The solution is active learning. You train a first-generation potential on the initial DFT data, then run MD using that potential and monitor the network's uncertainty on each configuration it encounters. When the uncertainty exceeds a threshold, that configuration is flagged, a single-point DFT calculation is run on it, and the result gets added to the training set. Then you retrain. Each cycle adds configurations from the parts of geometry space the simulation actually explores, and the potential gets progressively more reliable in exactly the regions that matter.

I ran four active learning cycles. The first generation potential was already good on equilibrium properties but fell apart above 400K, where the chains explore higher-energy configurations during annealing. By the third cycle it was stable across the full annealing temperature range. The fourth cycle added configurations from the biased MD runs specifically, so the potential could handle the stretched and compressed bond geometries that occur during the ring-opening reaction itself.

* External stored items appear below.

# Machine-learning estimates for real and hypothetical materials (not simulated directly)

Calculations on Li2CdSiSe4 (I-42m) with ML-r2SCAN+rVV10 yield an electron effective mass in the ab plane of 0.240 m0.

With ML-DFT-r2SCAN, we obtain for Sr3RuIn3Sn2 (P-62m) an electrical resistivity times electron MFP of 25.0 ×10⁻¹⁶ Ω m².

With ML-r2SCAN+U, we obtain for CsMo2O6 (R-3) (at a temperature of 300 K) a median heat-carrier lifetime of 5.7 ps.

Calculations on Ti2V4In3B3 (C2/c) with ML-DFT-r2SCAN yield an electrical resistivity times electron MFP of 30.6 ×10⁻¹⁶ Ω m².

With ML-DFT-r2SCAN, we obtain for Sc2O2Te (P63/mmc) an average volume per atom of 15.7 A^3/atom.

With ML-DFT-r2SCAN, we obtain for SmScTi8Si2 (Fmm2) an unscreened Drude plasma energy of 1.85 eV.

Calculations on P63/mmc MoTe2 (0001) covered by P-3m1 Mg3Sb2 (0001), lattice match 2 with ML-r2SCAN+rVV10 with HSE06 band edges yield a conduction band offset ΔEc (positive if lower in MoTe2) of 0.45 eV.

Calculations on Ga6Cu14SnRu (C2/c) with ML-DFT-r2SCAN yield an elastic stiffness C11 of 209 GPa.

Calculations on ScLa2Ir3 (P-3m1) with ML-DFT-r2SCAN yield an ε2 at 1 eV excluding the intraband (Drude) term of 45.0.

With ML-r2SCAN+rVV10 with HSE06 band edges, we obtain for R-3m GeSb2Te4(0001) on F-43m AlSb(110) a conduction band offset ΔEc (positive if lower in AlSb) of -1.20 eV.

Calculations on YIr2GaSi (P4/nmm) with ML-DFT-r2SCAN yield an elastic stiffness C66 of 80.4 GPa.

With ML-DFT-r2SCAN, we obtain for LaNi4Te2 (P42/mnm) an ε2 at 1.25 eV excluding the intraband (Drude) term of 22.5.

With ML-DFT-r2SCAN, we obtain for CaPd2Ge2 (Pmmn) a Re εr at 633 nm wavelength of -8.4.

With ML-DD-r2SCANH, we obtain for K3Ho3GeSe4S6 (R-3m) (remark: 4f levels left out) an offset of the lowest direct gap above the band gap computed with DD-r²SCANH of 0.058 eV.

With ML-DFT-r2SCAN, we obtain for wurtz-stannite Ag2CdGeS4 a largest phonon DOS gap of 62 1/cm.

With ML-PBEsol+U, we obtain for YIrO4 (P21/c) an ε_ionic of 16.5.

Calculations on FrNaAl2Cl8 (R-3) with ML-r2SCAN+rVV10 yield an electron effective mass in the ab plane of 0.41 m0.

Calculations on Mg2Cd4CuSb (R-3m) with ML-DFT-r2SCAN yield a bulk-to-shear modulus ratio of 3.73.

Calculations on Mg9MnO10 (P-43n) with ML-r2SCAN+U yield a separation of the two highest valence bands in the VBM spin channel of 0.005 eV.

Calculations on Ca2Pd (Pnma) with ML-DFT-r2SCAN yield a formation enthalpy with spin-orbit coupling of -0.53 eV/atom.

With ML-DFT-r2SCAN, we obtain for ErCo2Si2 (I4/mmm) a Debye sound velocity vD of 4.10 km/s.

Calculations on NiHfSnS3 (Cm) with ML-r2SCAN+rVV10 yield a CIELAB lightness of 69.3.

With ML-DFT-r2SCAN, we obtain for Ti4RuS8 (C2/m) a cohesive energy (E_coh) of 5.18 eV/atom.

Calculations on FrLi2Pb3F9 (P-4) (at a temperature of 300 K) with ML-DFT-r2SCAN yield a lattice component of thermal conductivity (κl) of 0.77 W m⁻¹ K⁻¹.

Calculations on Bi3InO6 (R-3) with ML-DFT-HSE06 yield a n of 2.25.

Calculations on ZnInGaTe2Se2 (P1) with ML-r2SCAN+rVV10 and r2SCAN yield a piezoelectric coefficient d33 maximized over crystal orientation of 3.1 pC/N.

Calculations on neutral V_Hf in Ca2HfO4 (Pbam) (Hf-rich chemical potentials) with ML-DFT-r2SCAN yield an unrelaxed defect formation energy of 17.9 eV.

With ML-r2SCAN+rVV10, we obtain for CsRb2Cu3Y2 (R-3m) a formation enthalpy with spin-orbit coupling of 0.04 eV/atom.

Calculations on V_Ag in AgSiS (Pnma) (under the most favorable growth conditions for the defect) with ML-r2SCAN with HSE06 band edges (remark: further charges may be stable) yield a formation energy in the -1 charge state with the Fermi level at the valence band maximum of 0.84 eV.

With ML-DD-r2SCANH with spin-orbit coupling, we obtain for Bi2Te2S (Pnma) an offset of the lowest direct gap above the band gap computed with DD-r²SCANH of 0.064 eV.

With ML-r2SCAN with HSE06 band edges, we obtain for FeCo2Ga on 4H-SiC(000-1) (remark: this method failed a lab check) a hole barrier height of 1.75 eV.

With ML-r2SCAN shifted to the HSE06 gap + spin-orbit coupling, we obtain for Rb2YBiTe4 (P2/m) an estimated absorption onset energy minus bandgap of 0.144 eV.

The validation benchmark I cared about was reproducing the Reformix results: density of 1.2975 g/cm³ at 300K, glass transition temperature of 76°C, Young's modulus of 4.36 GPa. These are the numbers that validated against experiment, so hitting them with the NNP instead of ReaxFF would confirm the potential is physically accurate and not just fitting to training data artifacts.

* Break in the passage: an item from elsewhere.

{"formula": "InP/Al0.5625Ga0.4375As0.4375Sb0.5625 on InP(001)", "xc": "ML-HSE06 + spin-orbit coupling", "remark": "this method failed a lab check", "band offset VBM(InP) − VBM(Al0.5625Ga0.4375As0.4375Sb0.5625) [eV]": -0.67}
{"formula": "Mg2CdTeS2", "sg": "Cmc21", "case": "(100) surface", "xc": "ML-r2SCAN", "IP [eV]": 6.41}
{"formula": "CuSnO3", "sg": "Cmcm", "xc": "ML-r²SCAN, quasi-harmonic to first order", "average linear CTE at 300 K (r2SCAN) [ppm/°C]": 7.0}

Density converged correctly by the second training cycle. Tg required the full four cycles, because getting the inflection point of the density-temperature curve right requires the potential to be accurate across the entire temperature range from 300K to 450K, not just at room temperature. The final modulus values were within the error bars of the ReaxFF results, which given the anisotropy of the finite simulation box is about as good as validation gets.

The speed difference on my hardware was around 80x for systems in the 400 to 500 atom range that Reformix uses. For larger systems, the gap grows wider. ReaxFF scales as roughly O(N²) because of the charge equilibration, and the NNP scales closer to O(N) once the neighbor list is built. Running a full Tg calculation that took 14 hours with ReaxFF now takes around 10 minutes.

That changes what is possible. At ReaxFF speed, screening 20 candidate formulations was a month of compute. At NNP speed, it is an afternoon. The screening engine becomes real.

The pipeline I built takes any set of DFT calculations on a molecular system, formats the data into the training schema, runs the active learning cycles automatically with configurable uncertainty thresholds, and outputs a trained potential ready to drop into a LAMMPS simulation. The only chemistry-specific input is the initial DFT dataset and the choice of cutoff radius. Everything else is automated.

The next step is extending the training set to cover a wider range of epoxy-acid chemistries beyond DGEBA-oxalic acid, so the potential generalizes across the formulation space Reformix is designed to screen rather than being specific to one validated system. That generalization is what turns this from a fast version of one simulation into a genuine screening engine.